INITIALLY SUCCESSFUL ACTION AGAINST REJECTION OVERTURNED ON APPEAL
Complaint proceedings against the rejection before the Administrative Court of Berlin (judgment of 10 December 2008 – VG 7 V 16.08) were initially successful. However, the Higher Administrative Court of Berlin-Brandenburg (Oberverwaltungsgericht Berlin-Brandenburg), which dealt with the appeal, held that the request for issuance of a visa was obsolete due to expiry of the travel dates stated in the visa application and that the rejection was therefore not unlawful.
Judgment of the Federal Administrative Court
The Federal Administrative Court confirmed the judgment of the Higher Administrative Court only in the outcome. The court found that, in the absence of any indications to the contrary, an application for issuance of a Schengen visa for a short visitor’s stay was to be interpreted as indicating that the applicant still desired to visit even after the intended period of stay specified in the application form had passed.
Contrary to the opinion of the appeal court, the plaintiff’s request had therefore not become obsolete.
However, the applicant was not entitled to a visitor’s visa. Under Regulation (EC) No. 810/2009 (Visa Code), which came into force in April 2010, the issuance of a uniform visitor’s visa valid for the entire Schengen Area must be refused if there are reasonable doubts as to the applicant’s intention to leave the territory of the Member States before the expiry of the visa applied for (Article 32(1) (b) of the Visa Code).

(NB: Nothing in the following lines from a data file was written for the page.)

{"compound": "La2AuGaTe5", "space_group": "Cmc21", "method": "r2SCAN+rVV10", "stiffness coefficient c11 [GPa]": 100, "stiffness coefficient c12 [GPa]": 38.7, "stiffness coefficient c13 [GPa]": 33.9, "stiffness coefficient c22 [GPa]": 56.9, "stiffness coefficient c23 [GPa]": 21.6, "stiffness coefficient c33 [GPa]": 70.5}
{"compound": "Y8CoZn2", "space_group": "C2/m", "method": "r2SCAN", "stiffness coefficient c44 [GPa]": 35.4, "stiffness coefficient c55 [GPa]": 10.4, "stiffness coefficient c66 [GPa]": 37.5, "stiffness coefficient c15 [GPa]": 0.0, "stiffness coefficient c25 [GPa]": 2.9, "stiffness coefficient c35 [GPa]": -5.5}
{"compound": "ErCr6Ge6", "space_group": "Amm2", "method": "r2SCAN", "stiffness coefficient c11 [GPa]": 268, "stiffness coefficient c12 [GPa]": 42.4, "stiffness coefficient c13 [GPa]": 49.3, "stiffness coefficient c22 [GPa]": 161, "stiffness coefficient c23 [GPa]": 17.9, "stiffness coefficient c33 [GPa]": 169}
{"compound": "BaGeS3", "space_group": "P21/c", "method": "r2SCAN+rVV10", "stiffness coefficient c44 [GPa]": 22.7, "stiffness coefficient c55 [GPa]": 20.3, "stiffness coefficient c66 [GPa]": 19.9, "stiffness coefficient c15 [GPa]": 5.7, "stiffness coefficient c25 [GPa]": 4.4, "stiffness coefficient c35 [GPa]": -2.3}
{"compound": "Zn2(SeO4)(TeO3)", "space_group": "P21", "method": "r2SCAN", "stiffness coefficient c46 [GPa]": -2.7}
{"compound": "V2Pd4Pt3", "space_group": "C2/m", "method": "r2SCAN", "stiffness coefficient c44 [GPa]": 120, "stiffness coefficient c55 [GPa]": 82.9, "stiffness coefficient c66 [GPa]": 115, "stiffness coefficient c15 [GPa]": 23.8, "stiffness coefficient c25 [GPa]": 1.8, "stiffness coefficient c35 [GPa]": -35.4}
{"compound": "Mg2Mn3TiS8", "space_group": "C2/m", "method": "r2SCAN", "stiffness coefficient c44 [GPa]": 14.9, "stiffness coefficient c55 [GPa]": 21.5, "stiffness coefficient c66 [GPa]": 25.8, "stiffness coefficient c15 [GPa]": -14.3, "stiffness coefficient c25 [GPa]": 9.9, "stiffness coefficient c35 [GPa]": -4.0}
{"compound": "NiPd3As8", "space_group": "R-3", "method": "r2SCAN", "stiffness coefficient c11 [GPa]": 205, "stiffness coefficient c12 [GPa]": 78.6, "stiffness coefficient c13 [GPa]": 88.0, "stiffness coefficient c33 [GPa]": 187, "stiffness coefficient c44 [GPa]": 82.4, "stiffness coefficient c14 [GPa]": 23.1}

First-principles data

Compound, Space group, System, Theory, Work function [eV]
titanium selenide Ti5Se4, "I4/m, tetragonal", "(1 1 0) face, terminated by Se over Ti", r2SCAN, 3.58
lanthanum silicide La3Si2, "P4/mbm, tetragonal", "(1 1 0) face, terminated by La over Si", r2SCAN, 2.49
zirconium sulfide Zr7S12, "P-1, triclinic", "(0 0 1) face, terminated by a half-occupied layer of Zr over 6 S and 6 Zr", r2SCAN, 4.14
yttrium palladium sulfide YPd3S4, "Pm-3n, cubic", "(1 1 1) face, terminated by Y over Pd3S4", r2SCAN, 4.11
rock salt lanthanum monotelluride (1 1 1) surface, "Fm-3m, cubic", terminated by a half-occupied layer of La over Te, r2SCAN+rVV10, 2.49
nickel palladium silicide NiPdSi2, "P21/m, monoclinic", "(1 0 -1) face, terminated by Si over Si and NiPd", r2SCAN, 5.00
Mg-In-Ga compound Mg5In5Ga2, "C2/m, monoclinic", "(0 0 1) face, terminated by Mg2In over InGa2", r2SCAN, 3.89
In3Se2S2 (1 0 0) surface, "C2/m, monoclinic", terminated by S over In, r2SCAN+rVV10, 4.40
ordered Sr0.75Ca0.25FeO3 (1 0 0) surface, "Amm2, orthorhombic", terminated by O over Fe2O3, r2SCAN, 5.98
ScRuGe2, Pbam, "(100) surface, ending in 2 Sc over ScGe2", r2SCAN, 3.76
zirconium copper oxide Zr6CuO, "P-1, triclinic", "(0 1 0) face, terminated by Zr over Zr and Zr", r2SCAN, 3.58
Ba3Al5, P63/mmc, "(0001) surface, ending in Al over Ba", r2SCAN, 2.42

Computed values

Hf8Ti4OsRu3 [I4/mmm] | SevenNet-l3i5 (machine-learned potential) (remark: doubtful: the cell and its end members may not have kept one structure) | energy of mixing ΔE_mix (reference states: Hf2TiRu and Hf2TiOs, both in space group P4/mmm): -0.756 meV per atom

First-principles data

crystal; symmetry; system; theory; remark; energy of substitution [eV]
monoclinic In4HgSeTe2; P2/m, no. 10; Ga_Hg, 1 in every 4 substituted; optB86b-vdW; doubtful: it includes the strain energy of another functional's geometry; 0.16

With B3LYP-D4/C-PCM with no outer waters, we obtain for aqueous [MoO2(H3SiO4)2(OH)]⁻ (trigonal bipyramidal, singlet, ligand bound by 2 O, protonated at O ×6; ligand, in any protonation state: silicate) a minimum bond distance r(Mo–O_lig) of 1.975 angstrom, a longest bond length from Mo to the ligand's O of 2.000 Å, a shortest bond length from Mo to oxo of 1.709 Å, a longest bond length from Mo to oxo of 1.722 Å and a Mo–OH bond length of 1.951 angstrom.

* Sc5CoGa4 (P4/mmm), -3% biaxial strain in the (001) plane, other dimensions held: DFT-PBEsol mean in-plane stress σ_∥ (positive = tensile) -6.867 GPa
* Mg2Cd4Se4TeS (Cm): DFT-PBEsol directionally averaged hole effective mass (harmonic mean) 0.287 mₑ
* orthorhombic Fe2Pd3Pt2Ni intermetallic (Amm2), lattice fixed to that of Fe2Co3Pt2Ni: DFT-PBEsol calculated band gap 0.00 eV
* tetragonal RuRh2In3 intermetallic (I4/mmm), I4/mmm atomic arrangement with 67% mixed pairs: DFT (LDA) (remark: doubtful: it includes the strain energy of another functional's geometry) formation energy from the elements -0.25 eV atom⁻¹
* tetragonal Ta4Ru5Al intermetallic (P4/mmm): DFT-r2SCAN volume per atom 15.3 A^3/atom
* WMo5N3 (P3m1): mBEEF D(E) averaged from about 0.2 eV below to about 0.2 eV above E_F 0.539 states/eV per atom
* cubic chromium indium silicide Cr6InSi (Pm-3): PET-OMat-S (machine-learned potential) formation energy from the elements 0.09 eV atom⁻¹
* hexagonal hafnium aluminum carbide Hf4AlC3 (P63/mmc): DFT-r2SCAN reflectance at 589 nm 51.13 %, refractive index n (λ = 589 nm) 3.476, 589 nm extinction coefficient 2.901, refractive index n (λ = 193 nm) 1.919, 193 nm extinction coefficient 1.777
* orthorhombic Au2CdGeTe4 (Amm2): MACE-MPA-0 (machine-learned potential) lowest Γ-point phonon frequency excluding acoustic modes (imaginary reported as negative) 12.08 cm⁻¹
* Cd5OTe4 (I-4m2): SevenNet-0+D3(BJ) (machine-learned potential) (remark: doubtful: it relaxed to a cell whose proportions differ from the given one's by over 8%) volume per atom 30.1 A^3/atom
* tetragonal SrLi2SiTe4 (P-421m): DFT-r2SCAN total energy with respect to the I-42m-ordered phase 301.2 meV per atom
* monoclinic C14H18Ag2Cl4N2 (C2/m), -1.5% isotropic strain within the (001) plane: rVV10 strain energy per atom 0.500 meV per atom, mean in-plane stress σ_∥ (positive = tensile) -0.497 GPa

Task: estimate the r2SCAN+rVV10 result for t-PtBi<sub>2</sub>.
Answer: electronic density of states at the Fermi level N(E<sub>F</sub>) 0.30 per eV per atom

Task: estimate the r2SCAN+U result for Ca<sub>2</sub>NiPtO<sub>6</sub> (P2<sub>1</sub>/c).
Answer: density of states at the Fermi energy including spin-orbit interaction 0.33 per eV per atom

r2SCAN meta-GGA predicts that marcasite-type ruthenium diphosphide in No. 58 has a total (electronic + ionic) dielectric constant of 28.5.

{"formula": "GdKTe2 (10-10)", "sg": "R-3m, no. 166", "case": "7.7 Å thick", "xc": "r²SCAN", "largest local magnetic moment (spin contribution) [Bohr magnetons]": 7.079}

Formula & Symmetry & Method & Average volume per atom [Å^3/atom] \\
\hline
AgBa$_8$P$_5$ & No. 17 & r2SCAN & 34 \\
DFT results

Ag1 Pd1 Sc1 (P6$_3$/mmc) by LDA → density of electronic states g(E) within roughly 0.2 eV on either side of the Fermi level 0.627 states/eV per atom
Ag3 Au1 Ni2 (P4/mmm) by rSCAN (remark: doubtful: it includes the strain energy of another functional's geometry) → formation energy from the elements 0.2 eV atom⁻¹
Co1 Ge2 Zr1 (P4/nmm) by HSE06 → average volume per atom 16 Å³ per atom
Ga1 Mg1 Ru1 (Pmmm) by r²SCAN → formation energy from the elements -0.2 eV atom⁻¹
Ir2 O8 Ta1 V1 (Immm) by HISS → average volume per atom 11 Å³ per atom
Ag3 Ni1 Pd1 (P2/m), pressurized to 16 GPa by r²SCAN → net spin moment 0.1 Bohr magnetons per atom
Cs1 Nb1 Rb2 Se3 Te1 (Cm) by r²SCAN → electron band mass 1.31 mₑ
Cu3Au-type VPt$_3$ by vdW-DF-cx (remark: without LO-TO splitting) → highest phonon wavenumber at q = 0 (without LO–TO splitting) 188 cm-1
SrCuZn2Ga (Imm2) by HSE12+SOC → average volume per atom 20 Å³ per atom
I1 Mg1 S2 Sb1 (C2/m) by vdW-DF → formation energy from the elements -1.0 eV atom⁻¹
epsilon-Ti$_2$N by MACE-MPA-0 (machine-learned potential) → average volume per atom 12 Å³ per atom; vs experimental value: volume = 12.37 Å³/atom (diffraction)
La1 O4 Ta1 (Cmc2$_1$) by PBEsol → formation energy from the elements -3.3 eV atom⁻¹
Au1 Mo1 V2 (P4/mmm), using the Ti$_2$MoAu cell parameters by HSEsol → minimum optical phonon frequency ω$_{min}$ at the Γ point (imaginary modes negative) 96.34 cm-1
Cu4 Lu4 O4 S1 Se3 (P4mm) by r²SCAN → m$_h$* (harmonic average over directions) 0.628 mₑ
Hf1 In1 Ir1 Ru1 (F$\bar{4}$3m) by r²SCAN → average volume per atom 17 Å³ per atom
Al6 Cu1 Si2 (P$\bar{6}$2m) by PBEsol → theoretical band-gap energy 0.0 eV
Ag1 Pt3 (Pmmm) by r²SCAN → bulk resistivity at room temperature 15 μΩ·cm
Ag1 Au2 Zn1 (P4/mmm), pressurized to 12 GPa by PET-OMAD-S (machine-learned potential) (remark: without LO-TO splitting) → highest phonon wavenumber at q = 0 (without LO–TO splitting) 215 cm-1
Hf1 Mo1 S3 Te1 (P3m1), pressurized to 3 GPa by r²SCAN → density of electronic states g(E) within roughly 0.2 eV on either side of the Fermi level 0.571 states/eV per atom
Cu2 Ge1 P4 Sn1 (I$\bar{4}$) by r²SCAN (remark: without LO-TO splitting) → highest phonon wavenumber at q = 0 (without LO–TO splitting) 348 cm-1
Ga1 Pd1 Rh1 Zn1 (F$\bar{4}$3m) by mBEEF → density of electronic states g(E) within roughly 0.2 eV on either side of the Fermi level 0.425 states/eV per atom, mean Fermi velocity ⟨v$_F$⟩ 5.298 10⁵ m/s
As2 Ba1 Be2 (I4/mmm), using the BaBe$_2$P$_2$ cell parameters by HSE06 → theoretical band-gap energy 0.5 eV
Cl1 I2 (C2) by rVV10 → highest phonon frequency at q = 0 for the cell used in the calculation 230.8 cm-1
Ba2 I1 N1 (R$\bar{3}$m) by HSE06 → theoretical band-gap energy 2.0 eV
Cs1 F7 Sc2 (Cmmm) by PBEsol → K$_0$ 82 GPa
Ge5SSeTe3 (Cm), +2% biaxial strain in the (001) plane, other dimensions held by HSE06 → theoretical min. direct gap 1.086 eV, total energy per atom referenced to zero strain 4.794 meV atom⁻¹, mean in-plane stress (negative in compression) 1.443 GPa
Pb1 Sn1 Te2 (R3m), +2.4% [1$\bar{1}$00] uniaxial strain by optB88-vdW → total energy per atom referenced to zero strain 2.133 meV atom⁻¹, uniaxial stress σ (positive in tension) 0.825 GPa
Sb2Sc2SeS3Te2 (Cm) by AK13 → m$_h$* (harmonic average over directions) 0.733 mₑ
Ag1 Pd2 Sb1 (Fm$\bar{3}$m) by HSE06 → formation energy from the elements -0.5 eV atom⁻¹
CuAu-ordered CuAlSe2 (P-4m2), +1.6% uniaxial strain along [110], other dimensions held by HSE06+D3 → average distance from each atom to its closest neighbor 2.463 angstrom, minimum first-shell distance around Cu 2.463 angstrom, longest Cu–neighbour distance in the first coordination sphere 2.792 angstrom
Cl3 In1 K1 (R3) by PBEsol → average volume per atom 31 Å³ per atom
W2Ni6MgZn3 (I4mm) by MACE-MPA-0 (machine-learned potential) → v$_t$ (polycrystal) 2.552 km/s, θ$_D$ from the mean sound velocity 363.5 K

FEDERAL ADMINISTRATIVE COURT ALSO SEES PLAINTIFF’S FALSE STATEMENTS AS SIGN OF LACK OF INTENT TO RETURN
According to the findings of the appeal court, such doubts were to be assumed in the complainant’s case. This was because she had initially concealed the true reason for her stay in the visa procedure and there were concrete indications that she wished to remain in Germany permanently because of her children.
Neither was the plaintiff entitled to a visitor’s visa valid only for the territory of the Federal Republic of Germany.
Such a visa could only be issued by a Member State in the exceptional cases listed in Article 25(1) of the Visa Code. However, such an exceptional case could not be assumed here.
Based on the public interest in preventing uncontrolled immigration, even in view of the special protection of family relationships, the exceptional issuing of a visa was not necessary.
MOTHER COULD MAINTAIN CONTACT WITH CHILDREN IN OTHER WAYS
The complainant herself had brought about the geographical separation from her children by consenting to their emigration to Germany. She and her children were not compelled to rely on a visit by the complainant to Germany to maintain family ties.
Contact with the family could also be maintained in other ways, such as via the Internet, letters and telephone calls, as well as visits by the children to Morocco during holidays.